It’s same Ukrainian divide that’s only become more pronounced over the past decade. Accordingly, the lesson of the 2014 election isn’t so much that Poroshenko has magically and suddenly united Ukraine, it’s that eastern Ukrainians have been effectively disenfranchised.
Note, also, that Russia’s annexation of Crimea in March has removed another bloc of voters that, in 2004 and 2010, opposed Ukraine’s pro-Western presidential candidates.
Since the election, Poroshenko has indicated that he’ll take a hard line against eastern separatists in Donetsk and Luhansk oblasts, and, if anything, fighting between Ukrainian forces and the separatists has escalated since May 25, with a particularly deadly clash over the Donetsk airport.
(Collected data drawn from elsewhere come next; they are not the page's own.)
First-principles data

orthorhombic Al3In2As3P2 (Imm2) / PBEsol / hole mass (harmonic mean over directions): 0.204 m_e / shear modulus (Hill average): 35.84 GPa / Young's modulus (Hill average): 91.89 GPa / Poisson's ratio (Hill average): 0.282 / Vickers hardness (empirical estimate): 5.411 GPa
monoclinic GaAlTe3 (Cc), +1% biaxial strain in the (100) plane / r2SCAN / energy relative to the unstrained cell: 1.168 meV/atom / mean in-plane stress, positive in tension: 0.559 GPa
orthorhombic Ga2In3AsP4 (Imm2) / PET-MAD-S 1.6 (machine-learned potential) / volume: 24 Å³ per atom
orthorhombic AgMgCsS2 (Cmme) / PBEsol / static dielectric constant: 10
monoclinic V2CdCaO7 (C2) / PET-OMAD-S (machine-learned potential) / transverse speed of sound in a polycrystal: 2.660 km/s / elastic Debye temperature: 367.2 K
rhombohedral Ga4In3Sb7 (R3m) / PET-OMat-S+D3(BJ) (machine-learned potential) (remark: without LO-TO splitting) / highest zone-center phonon frequency: 213 cm⁻¹
monoclinic SnHfSr2O6 (C2/m) / r2SCAN / static dielectric constant: 22
trigonal Ga2PAs (P3m1), +0.5% biaxial strain in the (0001) plane / PBEsol / volume: 22 Å³ per atom
tetragonal AlGa2NP2 (I-4m2), -2.4% biaxial strain in the (001) plane / HSE06 / theoretical smallest direct gap: 1.295 eV
R-niobium pentoxide (C2/m), +2% uniaxial strain along [010] / LDA / volume: 14 Å³ per atom [observed: unstrained Nb2O5 (C2/m): volume 14.64 Å³/atom (diffraction)]
Na2BiSbSe4 (P2/m) / LMBJ (remark: doubtful) / hole mass (harmonic mean over directions): 1.002 m_e
hexagonal InCuLa (P6_3/mmc) / HSE06 / bulk modulus: 57 GPa
orthorhombic Ge5Sn (Imm2) / PBEsol / density of states within about 0.2 eV of the Fermi level: 0.037 states/eV per atom
tetragonal Al3GaN4 (P-4m2), -1% biaxial strain in the (100) plane / r2SCAN (remark: without LO-TO splitting) / highest zone-center phonon frequency: 850 cm⁻¹
tetragonal Pb3S2Se (P4/mmm) / SevenNet-l3i5 (machine-learned potential) (remark: without LO-TO splitting) / highest zone-center phonon frequency: 198 cm⁻¹
tetragonal Mo2SrSi2C (P4/mmm), +2.4% shear strain between [100] and [001] / PBEsol / density of states within about 0.2 eV of the Fermi level: 0.474 states/eV per atom / energy relative to the unstrained cell: 2.584 meV/atom / shear stress: 2.135 GPa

That’s not to say that Poroshenko hasn’t offered olive branches as well. Russian president Vladimir Putin has cautiously recognized the election result, and the Kremlin seems cautiously willing, for now, to work with Poroshenko. Though his current popularity stems from his role in the pro-Western Maidan Square protests, Poroshenko is something of a chameleon in Ukrainian politics, serving in the past five years both as foreign minister to the pro-Western Yushchenko and as international trade minister to the pro-Russian Yanukovych. He’s backtracked on calls for Ukraine to join NATO, and he’s indicated that, even as he hopes for closer economic integration between Ukraine and the European Union, he realizes that Ukraine and Russia must also have decent working relations.
Putin seems to be backtracking from the possibility of annexing eastern Ukraine, and even earlier this month, he appeared to back away from the separatists in Donetsk and Luhansk, urging them to delay planned referenda on independence from Kiev. (The referenda proceeded, though Kiev obviously didn’t recognize their legality or accept the results.)
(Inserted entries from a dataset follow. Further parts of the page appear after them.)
DFT results

Q: What does RPBE give for cubic CsK₃Na₄Se₄ (P4̄3m)?
A: The mean electron mass is 0.30 m_e.

Q: What does PBE give for monoclinic InScGa₂Al₂N₆ (Cm)?
A: The mean electron mass is 0.22 m_e.

Q: What does PBEsol give for BiAuO3 (Ama2)?
A: The mean electron mass is 1.11 m_e.

Task: estimate the GLLB-SC result for a sheet of ZrSSe (P3m1) (3 layers).
Answer: mean electron mass 0.46 m_e

Q: What does PBEsol give for Cd2ZnTe3 (Pm)?
A: The mean electron mass is 0.06 m_e.

Task: estimate the PBE result for SnSiO4 (I41md).
Answer: mean electron mass 0.26 m_e

Task: estimate the r2SCAN result for monoclinic Al₅Ga₃As₄Sb₄ (Pm).
Answer: mean electron mass 0.09 m_e

Task: estimate the PBE result for monoclinic Mg₄Cd₃O₇ (C2/m).
Answer: mean electron mass 0.22 m_e

Task: estimate the LDA result for a nanosheet of 3R-MoSSe (R3m) (3-layer stack) (remark: doubtful).
Answer: mean electron mass 0.73 m_e

Q: What does PBE give for InGaSe2 (R3m)?
A: The mean electron mass is 0.08 m_e.

Q: What does PBE give for PbCdSSe (P63mc) (remark: doubtful)?
A: The mean electron mass is 0.17 m_e.

Task: estimate the PBE result for tetragonal AlGe₂TaO₈ (I4̄m2).
Answer: mean electron mass 0.41 m_e

Q: What does PBE give for InGa2AlO6 (R3)?
A: The mean electron mass is 0.23 m_e.

Q: What does PBE give for Na2TaNbO6 (R3)?
A: The mean electron mass is 0.63 m_e.

Q: What does PBE+D3(BJ) give for a sheet of Zr2SnPtS8 (C2/m) (2 layers) (remark: doubtful)?
A: The mean electron mass is 0.56 m_e.

Q: What does PBEsol give for monoclinic Y₂AgAuTi₄O₁₂ (Pm)?
A: The mean electron mass is 6.11 m_e.

Q: What does PBEsol give for cubic CuAg₃I₄ (P4̄3m)?
A: The mean electron mass is 0.15 m_e.

Q: What does PBE+D3(BJ) give for a sheet of ZrAsBr (P3m1) (1 layer)?
A: The mean electron mass is 1.74 m_e.

Task: estimate the PBEsol result for cubic Cs₄SnPb₃Cl₁₂ (Im3̄m).
Answer: mean electron mass 0.23 m_e

Q: What does PBE+D3 give for monoclinic Mg₂CdZn₃O₆ (Cm)?
A: The mean electron mass is 0.20 m_e.

Q: What does AM05 give for monoclinic Bi₄Se₃SI₄ (Pm) (remark: doubtful: it relaxed to a cell whose proportions differ from the given one's by over 8%)?
A: The mean electron mass is 0.44 m_e.

Task: estimate the PBE result for In2Ga4Al6As3P9 (P1).
Answer: mean electron mass 0.34 m_e

Q: What does revPBE give for NaLiTaNbO6 (R3)?
A: The mean electron mass is 1.39 m_e.

Q: What does TASK give for triclinic Mg₃Cd₅Zn₂S₆Se₄ (P1)?
A: The mean electron mass is 0.25 m_e.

But it’s worth noting the weighty inventory of expectations that await the Poroshenko administration:
With no serious contenders, and no real national debate during the election campaign, Poroshenko, who has dodged between both pro-Western and pro-Russian governments for the past two decades, and who has ties to some of the country’s most notoriously corrupt oligarchs, seems to be promising everything to everyone — and polls show he’s going to succeed. He pledges to restore ties with Russia, even while enhancing Ukraine’s economic links with Europe. He will somehow reverse what’s been a near-comical bungling effort by the Ukrainian military to subdue a separatist movement that shows no signs of receding. While doing all this, he will create jobs amid an economic crisis that will require more than $15 billion to $20 billion or more in financial assistance from groups like the International Monetary Fund, which will almost certainly demand in exchange tough budget cuts, tax restructuring, the privatization of many state-owned assets and the liberalization of Ukraine’s economy otherwise, steps that will almost certainly inhibit immediate economic growth that could bring about new jobs in the short-term. All of this in a country that, among the former Soviet nations, has the absolute worst post-Soviet GDP growth rate.
In short, Poroshenko is arguing that he can do what none of Ukraine’s leaders have been able to do for the past two decades at a time when the country is more divided than ever.
Commentators in the United States and Europe believe there’s cause for optimism, and that Poroshenko’s election victory can mark turning point in the Ukrainian crisis. Though there’s good reason to share that optimism, the path forward for Ukraine and for Poroshenko won’t be easy, and neither the gains from normalizing relations with both Russia and the European Union nor the gains from economic reform will be immediately apparent.